### [PROMPT]
For the records below, say how many lines contain the string "averaged". Give the number only.

### [DATASET CONTENT]
## TiBa$_{2}$SiO$_{6}$ [Fm$\bar{3}$m]
PW91 results
remark: doubtful
reciprocal of the direction-averaged inverse hole effective mass: 1.164 m0

## W$_{2}$ScCuO$_{8}$ [P2]
DFT (PBEsol) results
remark: doubtful
reciprocal of the direction-averaged inverse hole effective mass: 2.131 m0

## TlO4Cl [F-43m], +1.5% biaxial strain in the (001) plane
DFT-LDA results
remark: doubtful
reciprocal of the direction-averaged inverse hole effective mass: 2.215 m0

## Hf$_{2}$ZrO$_{6}$ [C222]
DFT (PBE) results
remark: doubtful
reciprocal of the direction-averaged inverse hole effective mass: 2.101 m0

Computed values

niobium palladium silicide (NbPdSi) (Pnma, orthorhombic), (110) slab, 8.1-Å-thick slab; GGA-PBEsol; E_vac − EF 4.22 eV
Co2Pt4CuAl (Cm), (010) surface, 4.1 Å film; GGA-PBEsol; E_vac − EF 5.02 eV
According to r2SCAN meta-GGA, NbGa (space group #63) (remark: metallic, and in good metals electrons carry most of the heat) has an electronic thermal conductivity by Wiedemann Franz at 300 K of 33 W/(m K), a bulk over shear modulus of 2.14, a longitudinal sound speed of 5.77 km/s, a transverse sound speed of 3.09 km/s, a mean sound speed of 3.46 km/s, a Debye temperature of 404 K and a minimum lattice thermal conductivity of 1.0 W/(m K).
According to r2SCAN meta-GGA, Nb4SnC2S (space group #187) (remark: metallic, and in good metals electrons carry most of the heat) has an electronic thermal conductivity by Wiedemann Franz at 300 K of 30 W/(m K), a bulk over shear modulus of 2.01, a longitudinal sound speed of 6.26 km/s, a transverse sound speed of 3.42 km/s, a mean sound speed of 3.81 km/s, a Debye temperature of 462 K and a minimum lattice thermal conductivity of 1.2 W/(m K).
Experimentally, VC0.5 (alloy, orthorhombic, Pbcn) has a Debye temperature of 490 K (calorimetric). At the r2SCAN meta-GGA level, V2C (space group Pbcn) (remark: metallic, and in good metals electrons carry most of the heat) shows an electronic thermal conductivity by Wiedemann Franz at 300 K of 15 W/(m K), a bulk over shear modulus of 2.09, a longitudinal sound speed of 8.54 km/s, a transverse sound speed of 4.62 km/s, a mean sound speed of 5.15 km/s, a Debye temperature of 694 K and a minimum lattice thermal conductivity of 2.0 W/(m K).
According to r2SCAN meta-GGA, Sc4Ir3 (space group #166) (remark: metallic, and in good metals electrons carry most of the heat) has an electronic thermal conductivity by Wiedemann Franz at 300 K of 30 W/(m K), a bulk over shear modulus of 2.60, a longitudinal sound speed of 4.63 km/s, a transverse sound speed of 2.33 km/s, a mean sound speed of 2.62 km/s, a Debye temperature of 294 K and a minimum lattice thermal conductivity of 0.74 W/(m K).
At the r2SCAN meta-GGA level, Ta4WRu (space group #123) (remark: metallic, and in good metals electrons carry most of the heat) shows an electronic thermal conductivity by Wiedemann Franz at 300 K of 65 W/(m K), a bulk over shear modulus of 2.65, a longitudinal sound speed of 4.71 km/s, a transverse sound speed of 2.36 km/s, a mean sound speed of 2.64 km/s, a Debye temperature of 307 K and a minimum lattice thermal conductivity of 0.80 W/(m K).
At the r2SCAN meta-GGA level, CaMgAu5 (space group #119) (remark: metallic, and in good metals electrons carry most of the heat) shows an electronic thermal conductivity by Wiedemann Franz at 300 K of 43 W/(m K), a bulk over shear modulus of 4.14, a longitudinal sound speed of 3.25 km/s, a transverse sound speed of 1.39 km/s, a mean sound speed of 1.57 km/s, a Debye temperature of 174 K and a minimum lattice thermal conductivity of 0.46 W/(m K).
At the r2SCAN meta-GGA level, Ti5Ir3 (space group P4/mmm) (remark: metallic, and in good metals electrons carry most of the heat) shows an electronic thermal conductivity by Wiedemann Franz at 300 K of 15 W/(m K), a bulk over shear modulus of 2.65, a longitudinal sound speed of 5.19 km/s, a transverse sound speed of 2.60 km/s, a mean sound speed of 2.92 km/s, a Debye temperature of 351 K and a minimum lattice thermal conductivity of 0.94 W/(m K).
At the r2SCAN meta-GGA level, LaRuSi (space group P4/nmm) (remark: metallic, and in good metals electrons carry most of the heat) shows an electronic thermal conductivity by Wiedemann Franz at 300 K of 14 W/(m K), a bulk over shear modulus of 1.71, a longitudinal sound speed of 4.25 km/s, a transverse sound speed of 2.44 km/s, a mean sound speed of 2.71 km/s, a Debye temperature of 290 K and a minimum lattice thermal conductivity of 0.65 W/(m K).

Computed values

LuVHg [Fmm2], under biaxial strain of -3% in the (010) plane, other dimensions fixed by GGA-PBEsol => magnetization M 0.0 μB per atom
MnCrO4, nanosheet by GGA-PBEsol (remark: doubtful) => magnetization M 0.8 μB per atom
Co2SiO4 [Fd-3m], (001) biaxial strain, ε = -1.5% by GGA-PBE => magnetization M 0.9 μB per atom
RbCd4VO7 [P63mc] by PBE+U => magnetization M 0.0 μB per atom
MnFe2Co4Ni5 [Pmm2] by LDA => magnetization M 1.4 μB per atom
SmB5P [P4mm], +3.6% strain applied along the [001] axis by GGA-PBE => magnetization M 0.8 μB per atom
MnFeNi6 [P4/mmm], (001) biaxial strain, ε = -0.8% by GGA-PBE => magnetization M 1.2 μB per atom
LaCrBC [P4_1] by GGA-PBE => magnetization M 0.5 μB per atom
B2 NiMn, under an applied pressure of 20 GPa by GGA-PBEsol => magnetization M 2.1 μB per atom
Mn2Cd3Ga7 [C2/m] by GGA-PBE => magnetization M 0.0 μB per atom
AgCo [P-6m2], cell parameters taken from RhCo by GGA-PBEsol => magnetization M 0.8 μB per atom
spinel CdCr2S4, under biaxial strain of +1% in the (001) plane, other dimensions fixed by GGA-PBEsol => magnetization M 0.9 μB per atom; vs experimental value: unstrained CdCr2S4 (Fd-3m): saturation moment per atom 0.8571 μB
Mn5Se8 [C2/m] by GGA-PBEsol => magnetization M 0.2 μB per atom
C14 ZrMn2 [P63/mmc] by GGA-PBEsol => magnetization M 0.3 μB per atom
PbNi2V2O8 [R-3] by PBE+U => magnetization M 0.0 μB per atom
Eu2Cu6P5 [I4/mmm] by PBE+U => magnetization M 1.1 μB per atom
RhCoAs [Pnma], +2.4% uniaxial strain along [010] by GGA-PBEsol => magnetization M 0.1 μB per atom
fcc Fe [Fm-3m] by GGA-PBEsol (remark: not the ground state) => magnetization M 0.8 μB per atom; vs experimental value: Fe (fcc, Fm-3m): saturation moment per atom 2.5 μB (film, metastable fcc, epitaxial, high-spin, lattice constant 3.65 A)
W6Ni16Si7 [Fm-3m] by GGA-PBE => magnetization M 0.0 μB per atom
4H-BaMnO3, (11-20) biaxial strain, ε = -3% by GGA-PBEsol (remark: not the ground state; doubtful: the k-mesh, or the interpolation on it, may be too coarse) => magnetization M 0.6 μB per atom
MnTe [P6_3/mmc], (0001) biaxial strain, ε = +2% by GGA-PBEsol => magnetization M 0.0 μB per atom
RbK2Fe2F7 [I4/mmm] by PBE+U => magnetization M 0.0 μB per atom
TbCoGa5 [P4/mmm], (100) biaxial strain, ε = +2.4% by GGA-PBE => magnetization M 0.8 μB per atom
FeCoPdNi [Pmm2], on the lattice of FePtPdNi by GGA-PBE => magnetization M 1.4 μB per atom; vs experimental value: unstrained Fe0.25Co0.25Ni0.25Pd0.25 (alloy, Fm-3m): saturation moment per atom 1.458 μB (50 K, isothermal magnetization curve)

Experiment gives ZrC (Fm-3m) a work function of 3.8 eV. At the DFT-LDA level, a rock salt ZrC(001) slab (Fm-3m, cubic) (7.1 Å film) shows a WF of 3.97 eV.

- Ba2Ga6O11 in Pnnm: r2SCAN electrons per atom (filled shells, Ba 5p) 5.9, band centre from the valence band top (filled shells, Ba 5p) -10.42 eV, electrons per atom (filled shells, Ga 4s) 0.5, band centre from the valence band top (filled shells, Ga 4s) -5.43 eV, electrons per atom (filled shells, Ga 4p) 0.8, band centre from the valence band top (filled shells, Ga 4p) -3.18 eV
- LaNi2RuGa4 in R-3m: r2SCAN interband ε2 (3 eV) 11, interband ε2 (5 eV) 9.4
- monoclinic Ag$_2$CuMgF$_6$ in P2$_1$/c, No. 14: r2SCAN energy of formation -2.16 eV per atom
- YNb2O6 in C2/m: r2SCAN states at the Fermi level 0.17 per eV per atom
- monoclinic Sr$_3$Pt$_2$In$_3$ in C2/m, No. 12: r2SCAN absorption of a small sphere in water (400 to 700 nm) 31 μm²/μm³, absorption of a small sphere in water (700 to 1350 nm) 5.6 μm²/μm³
- orthorhombic Sc$_6$RhGa$_5$ in Cmmm, No. 65: r2SCAN permittivity at 633 nm (ε1) 0.91, permittivity at 633 nm (ε2) 21
- monoclinic Sc$_2$Hf in Cm, No. 8: r2SCAN computed band gap 0.00 eV
- monoclinic SrPt$_2$GaSn in P2$_1$/m, No. 11: r2SCAN (remark: elastically unstable) elastic constant (C46) -8.2 GPa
Calculated properties

Al2NbN4H2 [P63/mmc] was studied in DFT-r2SCAN, where its bulk modulus B equals 78 GPa.
Within r2SCAN+rVV10, Cd5Mg2Sb2Te4(11-1) [C2/c] (remark: perhaps lowered by a distortion) is found to have a surface formation energy of 0.46 J m-2.
Within r2SCAN with spin-orbit coupling, ΔSCF scaled to measurement, F4La2LiO8Ta2Y [C2/c] is found to have a Bi³⁺ A-band absorption energy of 4.78 eV.
InNO4 [P-1] was studied in rev-vdW-DF2, where its V/N equals 13.3 A^3/atom.
Within DFT-r2SCAN, B2CaCu2O6 [I-42m] is found to have a V/N of 11.4 A^3/atom.
Within DFT-HSE06, B6LiSi [R-3m] is found to have a calculated band-gap energy of 2.36 eV.
Within DFT-r2SCAN, H4KY [R-3m] is found to have an E_f of -0.47 eV/atom.
Al7As16Ga8Pb [Fmm2] was studied in DFT-r2SCAN, where its bulk modulus B equals 70 GPa.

Simulation summary

## NbW3Se8 (space group P-6m2), ε_biax = +3% in the (0001) plane, all other strains zero
rVV10 results
density of states within about 0.4 eV of the Fermi level: 0.245 states/eV per atom
energy relative to the unstrained cell: 23.47 meV/atom
mean in-plane stress, positive in tension: 5.414 GPa

## Hg2Re2O7 (space group Fd-3m)
DFT-PBEsol results
density of states within about 0.4 eV of the Fermi level: 0.581 states/eV per atom
spin polarisation near the Fermi level: -0.47 %
largest spin moment on one atom: 0.387 μB

## Mo3ReS8 (space group Pmm2)
r2SCAN+D3(BJ) results
density of states within about 0.4 eV of the Fermi level: 0.255 states/eV per atom

## Ag5InPO6 (space group P312), fixed Ag5InAsO6 cell
DFT-PBEsol results
density of states within about 0.4 eV of the Fermi level: 0.158 states/eV per atom

## Pd5Al3 (space group Pbam), ε_biax = +3% in the (010) plane, all other strains zero
DFT-PBEsol results
density of states within about 0.4 eV of the Fermi level: 0.345 states/eV per atom
energy relative to the unstrained cell: 29.14 meV/atom
mean in-plane stress, positive in tension: 10.09 GPa

## SnSi5C4Ge2 (space group P3m1)
DFT-PBE results
density of states within about 0.4 eV of the Fermi level: 0.156 states/eV per atom

## MoReS2Te2 (space group Imm2)
vdW-DF-C09 results
density of states within about 0.4 eV of the Fermi level: 0.409 states/eV per atom

## Ti4Mo4C5 (space group Cm), +2% biaxial strain parallel to (010)
DFT-PBE results
density of states within about 0.4 eV of the Fermi level: 0.540 states/eV per atom
energy relative to the unstrained cell: 12.71 meV/atom
mean in-plane stress, positive in tension: 8.202 GPa

## TiSnS4 (space group Cm), -3% biaxial strain parallel to (100)
PBE+D3(BJ) results
density of states within about 0.4 eV of the Fermi level: 0.181 states/eV per atom
energy relative to the unstrained cell: 17.43 meV/atom
mean in-plane stress, positive in tension: -4.592 GPa

## NbMoSe2S2 (space group P3m1), P3m1 atomic arrangement with 40% mixed pairs
PBE+D3(BJ) results
density of states within about 0.4 eV of the Fermi level: 0.378 states/eV per atom

## ZrTa3Nb4N8 (space group P3m1), pressure: 12 GPa
MS2 results
density of states within about 0.4 eV of the Fermi level: 0.214 states/eV per atom

## TaV5CN5 (space group P3m1)
DFT-PBEsol results
density of states within about 0.4 eV of the Fermi level: 0.706 states/eV per atom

{"formula": "Sc-doped m-ZrO2 (space group P21/c), 6.25 cat.% Sc, with 1.56% compensating and 1.56% uncompensated vacancies on the O sites", "case": "zero stress, one Zr30Sc2O62 special quasirandom structure (SQS)", "xc": "r2SCAN meta-GGA", "remark": "not checked against measurements", "mean static dielectric constant at fixed strain": 19.8, "average ion-clamped dielectric constant ε_∞": 4.97, "lowest principal static κ at fixed strain": 16.7, "ε_2^S (static, ε_1^S ≤ ε_2^S ≤ ε_3^S, principal values)": 20.6, "ε_max^S (static, largest principal value)": 22.0}
{"formula": "P21/c monoclinic phase of Hf0.5Zr0.5O2 with Si dopants occupying 6.25% of cation sites", "case": "zero stress, one Hf15Zr15Si2O64 special quasirandom structure (SQS)", "xc": "DFT (PBEsol)", "mean static dielectric constant at fixed strain": 18.8, "lowest principal static κ at fixed strain": 16.2, "ε_2^S (static, ε_1^S ≤ ε_2^S ≤ ε_3^S, principal values)": 19.0, "ε_max^S (static, largest principal value)": 21.0}
{"formula": "P42/nmc tetragonal ZrO2, Mg on 3.12% of cation sites, compensating O vacancies on 1.56% of O sites", "case": "in-plane lattice fixed to the polar phase's (001) plane at -3% biaxial strain, most stable orientation of this phase, one Zr31MgO63 special quasirandom structure", "xc": "r2SCAN meta-GGA", "remark": "the same calculation in r2SCAN+rVV10 missed its lab check", "mean static dielectric constant at fixed strain": 42.5, "through-thickness static dielectric constant κ at constant strain, for a film with its fourfold axis along the normal": 18.5, "lowest principal static κ at fixed strain": 18.5, "ε_2^S (static, ε_1^S ≤ ε_2^S ≤ ε_3^S, principal values)": 49.1, "ε_max^S (static, largest principal value)": 60.0}
{"formula": "polar orthorhombic (Pca21) Hf0.5Zr0.5O2 with Sc on 12.5% of the cation sites and Nb on 12.5% of the cation sites", "case": "stress-free, one quasi-random Hf12Zr12Sc4Nb4O64 cell", "xc": "HSE06 hybrid DFT", "mean static dielectric constant at fixed strain": 24.8, "ε_11^S (static, a = long axis)": 21.2, "static relative permittivity ε_r along the b axis at constant strain": 26.8, "polar-axis (c) static dielectric constant, strain-clamped": 26.4}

Calculated properties

RPBE run on SiH3Me adsorbed on bare Cu(111), coverage 1.14 per nm², intact finished: shortest bond length between an H atom of the adsorbate and an Cu atom of the surface = 1.66 angstrom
oxygen adsorbed on +1%-strained Re(0001) with a subsurface Ru layer / PET-MAD (a learned potential) / oxygen adsorption energy (θ = 1/4 ML): -4.66 eV / oxygen adsorption energy for the coverage step from 1/4 to 1/2 ML: -4.62 eV / differential O chemisorption energy (1/2 → 1 ML): -3.89 eV / perpendicular O vibrational frequency at 1/4 ML: 528 cm⁻¹
O on Pb(111) under +6% strain / BEEF-vdW (Quantum ESPRESSO) / oxygen adsorption energy (θ = 1/4 ML): -1.57 eV / change in work function at a coverage of 1/4 monolayer: -0.073 eV / perpendicular O vibrational frequency at 1/4 ML: 91.2 cm⁻¹
O on Os(0001) under -2% strain / PET-MAD (a learned potential) / oxygen adsorption energy (θ = 1/4 ML): -3.26 eV / oxygen adsorption energy for the coverage step from 1/4 to 1/2 ML: -2.99 eV / differential O chemisorption energy (1/2 → 1 ML): -2.33 eV / perpendicular O vibrational frequency at 1/4 ML: 533 cm⁻¹
oxygen on +0.6%-strained W_ML/Ir/Pt(111) / PET-MAD (a learned potential) / oxygen adsorption energy (θ = 1/4 ML): -5.47 eV / oxygen adsorption energy for the coverage step from 1/4 to 1/2 ML: -5.54 eV / differential O chemisorption energy (1/2 → 1 ML): -5.00 eV / perpendicular O vibrational frequency at 1/4 ML: 529 cm⁻¹
O on Ni–Co–Ni(111) / BEEF-vdW (Quantum ESPRESSO) / oxygen adsorption energy (θ = 1/4 ML): -2.02 eV / oxygen adsorption energy for the coverage step from 1/4 to 1/2 ML: -1.04 eV / differential O chemisorption energy (1/2 → 1 ML): 0.529 eV / change in work function at a coverage of 1/4 monolayer: 0.97 eV / perpendicular O vibrational frequency at 1/4 ML: 482 cm⁻¹
O on the Ru(0001)-supported Tc monolayer with an interlayer of Co / the mean of r2SCAN and BEEF-vdW / oxygen adsorption energy (θ = 1/4 ML): -3.76 eV / oxygen adsorption energy for the coverage step from 1/4 to 1/2 ML: -3.44 eV / differential O chemisorption energy (1/2 → 1 ML): -3.01 eV / change in work function at a coverage of 1/4 monolayer: 0.15 eV / perpendicular O vibrational frequency at 1/4 ML: 509 cm⁻¹ / energy to exchange the top two layers with adsorbed oxygen: 0.12 eV per atom
O/Al(1 ML)/V(110) (ε = -4.5%) / PET-MAD (a learned potential) / oxygen adsorption energy (θ = 1/4 ML): -4.75 eV / oxygen adsorption energy for the coverage step from 1/4 to 1/2 ML: -4.67 eV / differential O chemisorption energy (1/2 → 1 ML): -4.94 eV / perpendicular O vibrational frequency at 1/4 ML: 405 cm⁻¹
oxygen on a monolayer of Tc on Re(0001) at +6% strain / PET-MAD (a learned potential) / oxygen adsorption energy (θ = 1/4 ML): -5.06 eV / oxygen adsorption energy for the coverage step from 1/4 to 1/2 ML: -4.62 eV / differential O chemisorption energy (1/2 → 1 ML): -4.06 eV / perpendicular O vibrational frequency at 1/4 ML: 497 cm⁻¹
oxygen on +8.3%-strained Re_ML/Pd/Pt(111) / PET-MAD (a learned potential) / oxygen adsorption energy (θ = 1/4 ML): -7.11 eV / oxygen adsorption energy for the coverage step from 1/4 to 1/2 ML: -4.75 eV / differential O chemisorption energy (1/2 → 1 ML): -3.59 eV / perpendicular O vibrational frequency at 1/4 ML: 502 cm⁻¹
O on Pt(111) under +3% strain / BEEF-vdW (VASP) / oxygen adsorption energy (θ = 1/4 ML): -1.28 eV / oxygen adsorption energy for the coverage step from 1/4 to 1/2 ML: -0.833 eV / change in work function at a coverage of 1/4 monolayer: 0.22 eV / perpendicular O vibrational frequency at 1/4 ML: 390 cm⁻¹
oxygen on Nb(110) at +7.5% strain / r2SCAN (VASP) / oxygen adsorption energy (θ = 1/4 ML): -5.60 eV / change in work function at a coverage of 1/4 monolayer: -0.26 eV
oxygen on Ag(111) at -4% strain / BEEF-vdW (Quantum ESPRESSO, free layers: 2, k points: 12, layers: 4) / oxygen adsorption energy (θ = 1/4 ML): -0.0897 eV / change in work function at a coverage of 1/4 monolayer: 1.71 eV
First-principles data

Calculations on Pb₂BiSbS₆ (No. 12) with PBE yield an average nearest-neighbor distance around Pb (CN = 5) of 2.972 Å.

### [RESULT BELOW]
4